Brief:
Using the recipe page for chocolate souffle, please answer these short questions, marking each answer with its letter.
(a) How many ingredients does Chef John's Chocolate Souffle have, according to the page?
(b) What should the rimmed baking sheet be lined with?
(c) How thick should the egg white mixture be when the whisking is finished, and what kind of peaks should it hold?

Chocolate Chip Souffle Recipes

facebook share image   twitter share image   pinterest share image   E-Mail share image

CHEF JOHN'S CHOCOLATE SOUFFLE

These visually impressive individual chocolate soufflés are perfect for your special someone. If you're serving more people, the recipe should scale up just fine.

Provided by Chef John

Categories     Desserts     Chocolate Dessert Recipes     Dark Chocolate

Time 39m

Yield 2

Number Of Ingredients 12



Chef John's Chocolate Souffle image

Steps:

  • Preheat oven to 375 degrees F (190 degrees C). Line a rimmed baking sheet with parchment paper.
  • Brush bottom and sides of 2 (5-ounce) ramekins lightly with 1 teaspoon melted butter; cover bottom and sides right up to the rim. Add 1 tablespoon white sugar to ramekins. Rotate ramekins until sugar coats all surfaces. Pour off extra sugar.
  • Place chocolate pieces in a metal mixing bowl. Place bowl over a pan of about 3 cups hot water over low heat. Do not let water boil or come to a simmer.
  • Melt 1 tablespoon butter in a skillet over medium heat. Sprinkle in flour. Whisk until flour is incorporated into butter and mixture thickens, about 1 minute. Reduce heat to low. Whisk in cold milk until mixture becomes smooth and thickens, 2 or 3 minutes. Remove skillet from heat. Transfer mixture to bowl with melted chocolate. Add salt and very small pinch of cayenne pepper. Mix together thoroughly. Add egg yolk and mix to combine. Leave bowl above the hot (not simmering) water to keep chocolate warm while you whip the egg whites.
  • Place 2 egg whites in a mixing bowl; add cream of tartar. Whisk until mixture begins to thicken and a drizzle from the whisk stays on the surface about 1 second before disappearing into the mix, 2 or 3 minutes. Add 1/3 of sugar and whisk in. Whisk in a bit more sugar about 15 seconds; whisk in the rest of the sugar. Continue whisking until mixture is about as thick as shaving cream and holds soft peaks, 3 to 5 minutes.

Excerpted records:
Simulation summary

Task: estimate the HSE06@PBE result for AlIn2Ga5As8 (space group I-4m2).
Answer: calculated energy band gap 1.0 eV

Q: What does hybrid DFT (HSE06) give for ordered TlCl0.5Br0.5 (11-20) (space group R-3m) (4.5 Å film)?
A: The CBM depth below vacuum is 1.9 eV.

Task: estimate the DFT (PBEsol) result for Sr2HfTiO6 (space group P4mm).
Answer: lattice constant a 5.624 Å, c-axis length 4.087 Å, crystal density 6.391 g/cm3, mean nearest-neighbour distance 2.079 Å and mean Sr–neighbor distance (12 nearest neighbors) 2.844 Å

Q: What does LAK give for the (001) surface of LiAlO2 (space group P41212) (6.3 Å film)?
A: The CBM depth below vacuum is 2.3 eV.

Q: What does DFT (PBEsol) give for Al at the Si position in YNi2Si2 (space group I4/mmm) (1 in 10)?
A: The lattice constant a is 3.941 Å, the c-axis length is 9.482 Å, the avg. dopant–NN distance (5 neighbors) is 2.380 Å and the relative change in volume per atom is 1.194 %.

Task: estimate the DFT (PBEsol) result for a neutral Si self-interstitial in CaF2-type cobalt disilicide (48-atom cell).
Answer: electronic density of states near the Fermi level (within about 0.4 eV) 0.258 states/eV per atom

Task: estimate the rev-vdW-DF2 result for In at the Pb position (site 3 of 4) in Pb2ZnO3 (space group P4mm) (25% In).
Answer: lattice constant a 4.000 Å, c-axis length 13.31 Å, avg. dopant–NN distance (4 neighbors) 2.237 Å and relative change in volume per atom -1.099 %

Q: What does DFT (r2SCAN) give for NbSiC2 (space group R3m)?
A: The electronic density of states near the Fermi level (within about 0.4 eV) is 0.376 states/eV per atom.

Q: What does rigid-ion Morse (force field) give for the (11-20) surface of MgZn3O4 (space group P3m1) (8.1 Å film)?
A: The γ_surf is 1.3 J/m².

Q: What does DFT (PBE) give for WC-type niobium nitride (11-20) (14.8 Å film)?
A: The γ_surf is 2.8 J/m².

Q: What does DFT (PBEsol) give for Nb2TiVSe8 (space group C2/m)?
A: The V/N is 20 Å³/atom.

Task: estimate the PBEsol0 result for O substituting for F in PbFCl (space group P63/mmc) (25% O) (remark: doubtful: the moment doesn't fit the electron count, so bands are partly filled on this k-mesh).
Answer: calculated largest energy gap near the Fermi level 1.837 eV, calculated energy gap between occupied and unoccupied states 0.000 eV, total magnetic moment per cell 0.890 μB and largest local magnetic moment (spin contribution) 0.662 μB
Experimentally, undoped PbFCl (P4/nmm) has a band gap of 5.2 eV (single crystal, reflection spectroscopy).

Q: What does DFT (PBEsol) give for Pb6S5Se (010) (space group C2/m) (12.6 Å film)?
A: The mean nearest-neighbour distance is 2.758 Å, the film thickness measured between the outermost atomic centers is 10.56 Å and the shortest interatomic distance is 2.723 Å.

Task: estimate the WC result for MgZnGa4O8 (space group F-43m).
Answer: orientationally averaged effective hole mass (harmonic average) 2.352 mₑ

Task: estimate the r2SCAN+rVV10 result for a neutral missing Cd atom in Na2SrCdSb2 (space group Pmc21) (24-atom cell, from the pure elements) (remark: doubtful: it includes the strain energy of another functional's geometry).
Answer: formation enthalpy 2.0 eV

Task: estimate the DFT (PBEsol) result for Fe at the Pt position in ThPt2Si2 (space group Immm) (under -1.2% of biaxial strain in the (100) plane, 25% Fe).
Answer: electronic density of states near the Fermi level (within about 0.4 eV) 0.615 states/eV per atom, spin polarisation of the electronic states near the Fermi level 3.80 %, total magnetic moment per cell 1.44 μB and largest local magnetic moment (spin contribution) 1.329 μB

Task: estimate the DFT (PBEsol) result for Ti2Sn (space group P63/mmc).
Answer: lattice constant a 4.689 Å, c-axis length 5.561 Å, crystal density 6.725 g/cm3, mean nearest-neighbour distance 2.732 Å and shortest interatomic distance 2.707 Å
When Ti2Sn (P63/mmc) is measured, a = 4.65 Å (hP6).

Q: What does DFT (PBEsol) give for a film with its surfaces parallel to the (11-20) planes of cadmium sulfide (about 8 Å thick)?
A: The lattice constant a is 6.721 Å, the b-axis lattice constant is 7.153 Å, the mean nearest-neighbour distance is 2.463 Å and the thickness between the outermost atoms is 6.479 Å.

Q: What does DFT (PBEsol) give for β-Mn-type Mo3Al2C?
A: The electronic density of states near the Fermi level (within about 0.4 eV) is 0.657 states/eV per atom.

Task: estimate the DFT (r2SCAN) result for Pt3Pd2 (001) (space group C2/m) (13.1 Å film) (remark: doubtful: it includes the strain energy of another functional's geometry).
Answer: γ_surf 1.8 J/m²

Q: What does PET-OMAD-S (machine-learned potential) give for TiSnS4 (space group P2/m) (remark: doubtful: it includes the strain energy of another functional's geometry)?
A: The E_f is -0.8 eV atom⁻¹.

Task: estimate the DFT (PBEsol) result for FePd (space group P63/mmc) (remark: without LO-TO splitting).
Answer: ω_max(Γ) 249 1/cm

Q: What does DFT (r2SCAN) give for a neutral missing Cd atom in orthorhombic cadmium stannate (28-atom cell)?
A: The total magnetic moment per cell is 2 μB and the largest local magnetic moment (spin contribution) is 0.279 μB.

Task: estimate the vdW-DF-C09 result for CsRbHfF6 (space group P3m1).
Answer: transverse sound velocity vt of the polycrystalline aggregate 1.778 km s⁻¹ and Debye temperature derived from elastic moduli 228.9 K

Q: What does hybrid DFT (HSE06) give for a neutral Ge-on-Si antisite in ordered Si0.5Ge0.5 (space group Pmma) (32-atom cell)?
A: The calculated largest energy gap near the Fermi level is 0.913 eV and the calculated energy gap between occupied and unoccupied states is 0.913 eV.
Experiment gives Si0.5Ge0.5 (alloy, amorphous) an optical gap of 1.45 eV (film, hydrogenated a-Si,Ge:H, about 50 at.% Ge, glow discharge, Tauc plot).

Task: estimate the rev-vdW-DF2 result for the (111) surface of NiSi2 (space group Fm-3m) (6.2 Å film).
Answer: electronic density of states near the Fermi level (within about 0.2 eV) 0.429 states/eV per atom

Task: estimate the DFT (PBE) result for the (001) surface of alpha-cristobalite SiO2 (space group P41212) (7.1 Å film).
Answer: calculated minimum direct band gap 3.536 eV
In experiments on bulk SiO2 (P42/mnm), the optical gap is 8.75 eV (single crystal, 290 K, optical absorption threshold).

Task: estimate the DFT (PBE) result for an ultrathin sheet of 2H-tungsten disulfide (3 layers).
Answer: CBM depth below vacuum 4.0 eV
Measurements on WS2 (R3m) find an electron affinity of 3.62 eV (film, 1 layer, inverse photoemission with UPS).

Q: What does LAK give for cesium hexachlorogermanate (111) (space group Fm-3m) (22.8 Å film)?
A: The CBM depth below vacuum is 4.1 eV.

Task: estimate the DFT (PBEsol) result for 3C-gallium phosphide (110) (17.3 Å film).
Answer: mean nearest-neighbour distance 2.342 Å, film thickness measured between the outermost atomic centers 15.81 Å and shortest interatomic distance 2.318 Å

Task: estimate the SevenNet-0 (machine-learned potential) result for O at the P position (site 3 of 3) in TaNb3AsP3 (space group Cm) (1 in 9).
Answer: substitution energy E_sub -0.2 eV

Task: estimate the DFT (r2SCAN) result for Br substituting for S in Ge4STe3 (space group Cm) (1 in 4).
Answer: lattice constant a 12.07 Å, b-axis lattice constant 8.182 Å, c-axis length 4.372 Å, avg. dopant–NN distance (3 neighbors) 2.948 Å and relative change in volume per atom 0.939 %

Response to this exercise:
(a) 12
(b) Parchment paper
(c) About as thick as shaving cream, holding soft peaks